[Forge] Skill versioning + drift detector - quality-stability per bundle SHA done

← Forge
Pin invocations to bundle_sha; raise drift events (KS + z-test) when new SHA's success/citation/latency diverge from prior.

Completion Notes

Auto-completed by supervisor after successful deploy to main

Git Commits (1)

Squash merge: orchestra/task/5d6c710c-skill-versioning-drift-detector-quality (3 commits) (#726)2026-04-27
Spec File

Effort: deep

Goal

migrations/114_skill_registry_canonical.py already gives every skill a version and bundle_sha, but agent_skill_invocations does not record
which version produced each output. When a bundle author edits the SKILL.md
prompt, the citation/error rate can shift silently. Build a drift detector
that pins each invocation to a (skill_name, bundle_sha) pair, computes
per-version quality distributions, and raises an alert whenever a new
version's success or citation rate diverges meaningfully from the prior
version on a matched workload.

Acceptance Criteria

☑ Migration migrations/20260428_skill_invocations_version.sql adds
bundle_sha TEXT and bundle_version TEXT columns to
agent_skill_invocations, plus partial index
idx_asi_skill_sha ON agent_skill_invocations(skill_name, bundle_sha).
scidex/agora/skill_evidence.py:_log_invocation reads the current
bundle_sha + version from the registry (cached in-process for
30 s) and writes both fields. Backfill SQL in the migration sets
historical rows to ('', '') so queries can WHERE bundle_sha != ''.
☑ Drift module scidex/forge/skill_drift.py:
compute_drift(skill_name: str, current_sha: str, prior_sha: str,
window_days: int = 30) -> DriftResult
. Uses Welch's t-test on
latency, two-proportion z-test on success_rate + citation_rate, and
Wilson 95% CI on each rate. Returns is_drifted: bool (any
p-value < 0.01 with effect size ≥ 0.05 absolute), the full
statistic block, and a severity enum (none/low/high).
☑ On every successful auto-register-as-drifted event from
q-skills-bundle-auto-discovery, compute_drift() is invoked
automatically; results are persisted to a new
skill_drift_events(id, skill_name, prior_sha, new_sha, severity,
stats_json, raised_at, ack_at, ack_by)
table.
☑ HTML page /forge/skills/drift lists all unacknowledged events,
sortable by severity + raised_at. POST /api/forge/skills/drift/{id}/ack
acknowledges an event with optional note.
■ ■ ■ ■ ■
▸ **Work task**
According to the skill drift detector page, for how long does _log_invocation cache the current bundle_sha and version in-process? Please answer in a few words.
■ ■ ■ ■ ■
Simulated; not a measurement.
{"formula": "C10H20O3S2", "space_group": "P-1", "property": "orbital make-up of the electronic states", "method": {"name": "r²SCAN+rVV10, with Löwdin's projections of the states", "program": "our DFT code", "known_error": "In our tests on 61 crystals, our DFT code and VASP agreed within 0.05 eV on a centre and 1 point on a share nine times in ten, but another choice of orbitals often changes a share by 10 to 60% of itself, and typically moves a centre by 0.1 eV, or by 0.3 for an early metal's d and 0.7 for a metal's p."}, "notes": ["Our DFT code projects the states on free atoms' orbitals, made orthogonal by Löwdin's method, and our own script averages over energy, so counts and shares are approximate.", "A shell's centre is the mean energy of the middle 80% of its filled states, over all its element's atoms, and its marks are the means around their 10% and 90% points. Its count includes its share of the bonds, so a formally empty shell has one too.", "Energies are from the valence-band top, and states are counted down to −12 eV. A shell may have gaps between its marks, so its centre is a mean and needn't be a level. Weight in a distant band can pull a mark far out, and the centre too.", "The shares of the highest filled and the lowest empty state are means over any states that are degenerate with them. Those within 0.3 eV can differ, since a flatter band nearby can outweigh that state.", "The rest of the states lies in shells that aren't named, such as most elements' outer s, or in no orbital, as between the atoms.", "The remaining notes are on the crystal's structure and ground state.", "In a crystal of molecules, the gap in r²SCAN+rVV10 was typically 35 to 45% narrower than by G₀W₀ in our tests."], "caution": "Some of these results are doubtful; see the notes after them.", "values": {"filled_shells": {"C 2p": {"electrons_per_atom": 2.9, "centre_eV": -5.67, "lower_mark_eV": -9.1, "upper_mark_eV": -2.9}, "H 1s": {"electrons_per_atom": 0.7, "centre_eV": -5.67, "lower_mark_eV": -10.3, "upper_mark_eV": -2.0}, "O 2p": {"electrons_per_atom": 4.4, "centre_eV": -4.02, "lower_mark_eV": -8.7, "upper_mark_eV": -1.0}, "S 3p": {"electrons_per_atom": 4.0, "centre_eV": -2.25, "lower_mark_eV": -6.2, "upper_mark_eV": -0.2}}, "shares_within_0.3_eV_of_the_valence_band_top_percent": {"S 3p": 79, "C 2p": 8, "O 2p": 5, "H 1s": 5, "the rest": 3}, "shares_within_0.3_eV_of_the_conduction_band_bottom_percent": {"S 3p": 34, "C 2p": 19, "H 1s": 11, "O 2p": 1, "the rest": 35}, "shares_of_the_highest_filled_state_percent": {"S 3p": 76, "C 2p": 9, "O 2p": 8, "H 1s": 5, "the rest": 3}, "shares_of_the_lowest_empty_state_percent": {"S 3p": 33, "C 2p": 20, "H 1s": 13, "the rest": 35}}, "structure": {"cell": {"a": 7.058, "b": 9.023, "c": 9.894, "alpha": 80.3, "beta": 86.04, "gamma": 74.28}, "sites": [["C", "2i", 0.0233, 0.1541, 0.3075], ["C", "2i", 0.0408, 0.142, 0.1554], ["C", "2i", 0.0731, 0.7123, 0.3259], ["C", "2i", 0.1983, 0.5711, 0.4121], ["C", "2i", 0.2227, 0.5933, 0.9907], ["C", "2i", 0.2241, 0.1868, 0.7887], ["C", "2i", 0.2766, 0.4951, 0.8771], ["C", "2i", 0.3899, 0.3171, 0.4025], ["C", "2i", 0.3931, 0.2305, 0.8425], ["C", "2i", 0.4138, 0.1757, 0.3338], ["H", "2i", 0.0199, 0.7251, 0.6746], ["H", "2i", 0.0428, 0.8111, 0.3831], ["H", "2i", 0.0854, 0.904, 0.6413], ["H", "2i", 0.1042, 0.0207, 0.1412], ["H", "2i", 0.0892, 0.5776, 0.0472], ["H", "2i", 0.1357, 0.2109, 0.1002], ["H", "2i", 0.1294, 0.5464, 0.5133], ["H", "2i", 0.1519, 0.7425, 0.2298], ["H", "2i", 0.1349, 0.1461, 0.8752], ["H", "2i", 0.1531, 0.516, 0.809], ["H", "2i", 0.2823, 0.0905, 0.7296], ["H", "2i", 0.3386, 0.5964, 0.4278], ["H", "2i", 0.341, 0.5599, 0.0642], ["H", "2i", 0.3629, 0.2894, 0.5133], ["H", "2i", 0.401, 0.5241, 0.8152], ["H", "2i", 0.4045, 0.2091, 0.2226], ["H", "2i", 0.4774, 0.2796, 0.7573], ["H", "2i", 0.4392, 0.9008, 0.6452], ["H", "2i", 0.4923, 0.1248, 0.8958], ["H", "2i", 0.4724, 0.646, 0.6131], ["O", "2i", 0.1052, 0.3171, 0.7046], ["O", "2i", 0.2329, 0.4402, 0.3431], ["O", "2i", 0.3326, 0.3356, 0.9391], ["S", "2i", 0.1945, 0.7985, 0.9297], ["S", "2i", 0.2505, 0.0533, 0.3962]], "relaxed_in": "r²SCAN+rVV10", "starting_structure": "a measured one from the Crystallography Open Database"}, "ground_state": {"method": "r²SCAN+rVV10", "program": "our DFT code", "energy_above_hull_meV_per_atom": 162, "magnetic_order": "none"}, "notes_on_the_results": {"notes": ["What a shell has below the lowest energy that is counted, as in the 2s bands of N, O and F, is left out, so its count can be short. That limit may run through a band here, so the marks and centres of H 1s may depend on it."]}, "run_times": {"this_property": ["Our DFT code, r²SCAN+rVV10 single point with density of states (70 atoms, 36 k-points, 336-point k-mesh for the density of states): 2.1 min on 16 vCPUs (AMD EPYC)."]}}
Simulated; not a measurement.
{"formula": "Cs2NaErF6", "space_group": "Fm-3m", "property": "relaxed structure and formation energy", "method": {"name": "r²SCAN", "program": "our DFT code", "known_error": "On compounds of trivalent lanthanides with 4f in the core in our tests, it missed measured volumes by 1.5% and five formation enthalpies by 0.1 eV per atom on average. Its competing phases and elements may have used one too. Put on one zero, their energies agreed within 0.13 meV per atom in nine of ten, but about one magnetic run in fifty ended in another state."}, "notes": ["A learned potential took the relaxation's first steps, and DFT finished it. No distortion of lower symmetry was looked for, except any that an order of spins or orbitals brings, so the crystal may be unstable against one.", "The hull is built from a list of measured and predicted phases of these elements, in the same method. Most of those were relaxed by a learned potential and then loosely by DFT, which in a few left the potential's cell as it was.", "The formation energy is relative to bcc Cs, bcc Na, hcp Er and F₂ molecules.", "Our list of phases has no other structure of this formula, so none was compared.", "Er is calculated as trivalent, with its 4f electrons held in the core, so their moment and levels are left out. Its PAW file is pslibrary's, regenerated with an added f projector that was set by agreement with VASP.", "Holding 4f in the core leaves false steps in formation energy from one lanthanide to the next. The energy above the hull mostly cancels these steps. A frozen 4f shell overstates the lanthanides' contraction. In our r²SCAN tests against measured cells, insulators' volumes were typically 2% too large with Pr or Nd and 1 to 2% too small with Dy to Tm, against 0.5% too large with Y, La or Lu.", "The gap in r²SCAN is usually too narrow, but the 4f levels that are left out, above all Pr's and Tb's, can really lie inside a wide gap, and make the real one narrower still."], "values": {"formation_energy_eV_per_atom": -3.633, "energy_above_hull_meV_per_atom": 0, "band_gap_eV": 8.1, "gap_is_direct": true, "least_direct_gap_eV": 8.1, "density_g_per_cm3": 5.22, "volume_Å3_per_atom": 18.14, "magnetic_order_without_4f_moments": "none", "dimensions_of_bonding": 3, "is_polar": false, "nearest_neighbours_Å": {"Er–F": 2.15, "Na–F": 2.34, "Cs–F": 3.18}, "neighbours": {"Cs": "12 F at 3.18 Å [CsF₁₂ cuboctahedron]", "Na": "6 F at 2.34 Å [NaF₆ octahedron]", "Er": "6 F at 2.15 Å [ErF₆ octahedron]", "F": "1 Er at 2.15 Å, 1 Na at 2.34 Å and 4 Cs at 3.18 Å"}, "shortest_distances_of_other_pairs_Å": {"Cs–Na": 3.89, "Cs–Er": 3.89}, "lowest_mixture_of_other_formulas": [{"formula": "Cs3ErF6", "space_group": "C2/m", "share_of_atoms": 0.667, "formation_energy_eV_per_atom": -3.593, "structure_is_from": "Alexandria"}, {"formula": "NaErF4", "space_group": "P3", "share_of_atoms": 0.2, "formation_energy_eV_per_atom": -4.053, "structure_is_by_analogy": true}, {"formula": "NaF", "space_group": "Fm-3m", "share_of_atoms": 0.133, "formation_energy_eV_per_atom": -2.951, "structure_is_from": "the Materials Project"}], "energy_above_that_mixture_meV_per_atom": -33}, "structure": {"cell": {"a": 8.986}, "sites": [["Cs", "8c", 0.25, 0.25, 0.25], ["Na", "4a", 0, 0, 0], ["Er", "4b", 0.5, 0.5, 0.5], ["F", "24e", 0.2608, 0, 0]], "relaxed_in": "r²SCAN", "before_relaxation": {"source": "a calculated one from the Materials Project", "space_group": "Fm-3m", "cell": {"a": 9.16}, "sites": [["Cs", "8c", 0.25, 0.25, 0.25], ["Na", "4a", 0, 0, 0], ["Er", "4b", 0.5, 0.5, 0.5], ["F", "24e", 0.2627, 0, 0]]}}, "notes_on_the_results": {"notes": ["The relaxed crystal is itself among the listed phases, one from the Materials Project, and the Materials Project or the COD lists a sample in its space group.", "No moments survive from a start with parallel spins.", "The band gap is direct, at Γ."]}, "run_times": {"relaxation_and_ground_state": ["The learned potential PET-OMat, first guess at the structure, which DFT may not use (10 atoms): 8 s on 4 vCPUs (Intel Xeon).", "Our DFT code, r²SCAN single point, 2 runs (10 atoms): 5 s (6×6×6 k-mesh) and 9 s (4×4×4 k-mesh, spin-polarised) on 4 vCPUs (AMD EPYC).", "Our DFT code, r²SCAN relaxation (10 atoms, 4×4×4 k-mesh, 5 steps): 6 s on 4 vCPUs (AMD EPYC).", "Our DFT code, r²SCAN single point with band energies, 2 runs (10 atoms, 4×4×4 k-mesh): 5 s (bands at 2 k-points) and 9 s (bands at 32 k-points) on 4 vCPUs (AMD EPYC).", "Together these used 2.8 vCPU-minutes."]}}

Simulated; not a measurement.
{"formula": "K2PtS15", "space_group": "Cc", "property": "spin–orbit splittings at the band edges", "method": {"name": "r²SCAN with spin–orbit coupling", "program": "dft", "known_error": "In our tests on 11 semiconductors with no atom heavier than tellurium, r²SCAN's split-off energies were typically 5% under the measured ones (in Carrier and Wei, arXiv:cond-mat/0403409), while its gaps are usually too narrow, and its spin splittings have had only one test against measurement (Sakano et al., arXiv:1205.3005)."}, "notes": ["The bands, and so the gap, were made self-consistent with spin–orbit coupling, with no atom moved.", "Coordinates of k are in the reciprocal axes of the conventional cell.", "The remaining notes are on the crystal's structure and ground state.", "The gap in r²SCAN+rVV10 is typically 20 to 30% too narrow, by our tests."], "values": {"r²SCAN_gap_without_the_coupling_eV": 2.01, "r²SCAN_gap_with_the_coupling_eV": 2.0, "valence_top_at": "near k = (0, 0, 0.08)", "conduction_bottom_at": "near k = (0.46, 0.46, −0.5)", "valence_spin_splitting_meV": 14, "valence_spin_splitting_coefficient_α_eV_Å": 0.16, "conduction_spin_splitting_meV": 6, "conduction_spin_splitting_coefficient_α_eV_Å": 0.09}, "structure": {"cell": {"a": 14.998, "b": 9.765, "c": 12.235, "beta": 92.16}, "sites": [["K", "4a", 0, 0.0643, 0], ["K", "4a", 0.0979, 0.3386, 0.2425], ["Pt", "4a", 0.2224, 0.2869, 0.6036], ["S", "4a", 0.0706, 0.2897, 0.8238], ["S", "4a", 0.0912, 0.3996, 0.526], ["S", "4a", 0.1493, 0.0782, 0.6535], ["S", "4a", 0.1877, 0.376, 0.7815], ["S", "4a", 0.232, 0.0851, 0.1388], ["S", "4a", 0.2387, 0.124, 0.9714], ["S", "4a", 0.2444, 0.2074, 0.4208], ["S", "4a", 0.292, 0.4983, 0.5507], ["S", "4a", 0.3198, 0.035, 0.425], ["S", "4a", 0.3283, 0.4057, 0.1921], ["S", "4a", 0.3658, 0.1993, 0.6648], ["S", "4a", 0.3998, 0.3042, 0.8035], ["S", "4a", 0.4445, 0.4953, 0.7505], ["S", "4a", 0.4674, 0.1136, 0.2365], ["S", "4a", 0.4796, 0.1928, 0.0798]], "relaxed_in": "r²SCAN+rVV10", "starting_structure": "a calculated one from the Materials Project"}, "ground_state": {"method": "r²SCAN+rVV10", "program": "dft", "energy_above_hull_meV_per_atom": 15, "magnetic_order": "none"}, "notes_on_the_results": {"notes": ["Without the coupling, neither edge is a threefold level that lies clear of the other bands, so no split-off energy is given.", "Spins at the valence edge: the band's two branches lie 14 meV apart. The edge lies 0.043 Å⁻¹ from Γ, where time reversal makes them meet, and 4.1 meV higher than the band there. Near Γ they part by 2αk, with a linear coefficient α of 0.16 eV Å roughly along [0 0 1], 0.05 along [0 1 0], and next to nothing at right angles to both. The spins keep mostly to one axis, along [0 1 0]. Their component along it makes up 93% of their squared length, with each direction of k weighted by its splitting squared. Rashba's pattern makes up 75% of the spins' squared length, with the same weights.", "Spins at the conduction edge: the band's two branches lie 5.9 meV apart. The edge lies 0.032 Å⁻¹ from the zone-boundary point k = (0.5, 0.5, −0.5), where time reversal makes them meet, and 1.6 meV lower than the band there. Near that point they part by 2αk, with a linear coefficient α of 0.09 eV Å roughly along [1 3 0], under 0.05 roughly along [1 −1 −2], and next to nothing at right angles to both. The spins mix Rashba's pattern with Dresselhaus's. Their component along any one axis makes up at most 78% of their squared length, with each direction of k weighted by its splitting squared. The points that are equivalent to it, or nearly, have other axes, and over them all the share is 49%. Rashba's pattern makes up 27% of the spins' squared length, with the same weights."]}, "run_times": {"this_property": ["r²SCAN single point, 2 runs (36 atoms): 12 s (16 k-points) and 25 s (48 k-points) on 16 vCPUs (AMD EPYC).", "r²SCAN single point with band energies, 3 runs (36 atoms, 16 k-points): from 21 s (bands at 30 k-points) to 55 s (bands at 49 k-points) on 16 vCPUs (AMD EPYC), summing to 2.0 min.", "r²SCAN+SOC single point with band energies (36 atoms, 16 k-points, with a search for the band edges over many further k-points): 3.3 min on 16 vCPUs (AMD EPYC).", "Together these used 94 vCPU-minutes."]}}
■ ■ ■ ■ ■
▸ **Response area**
30 s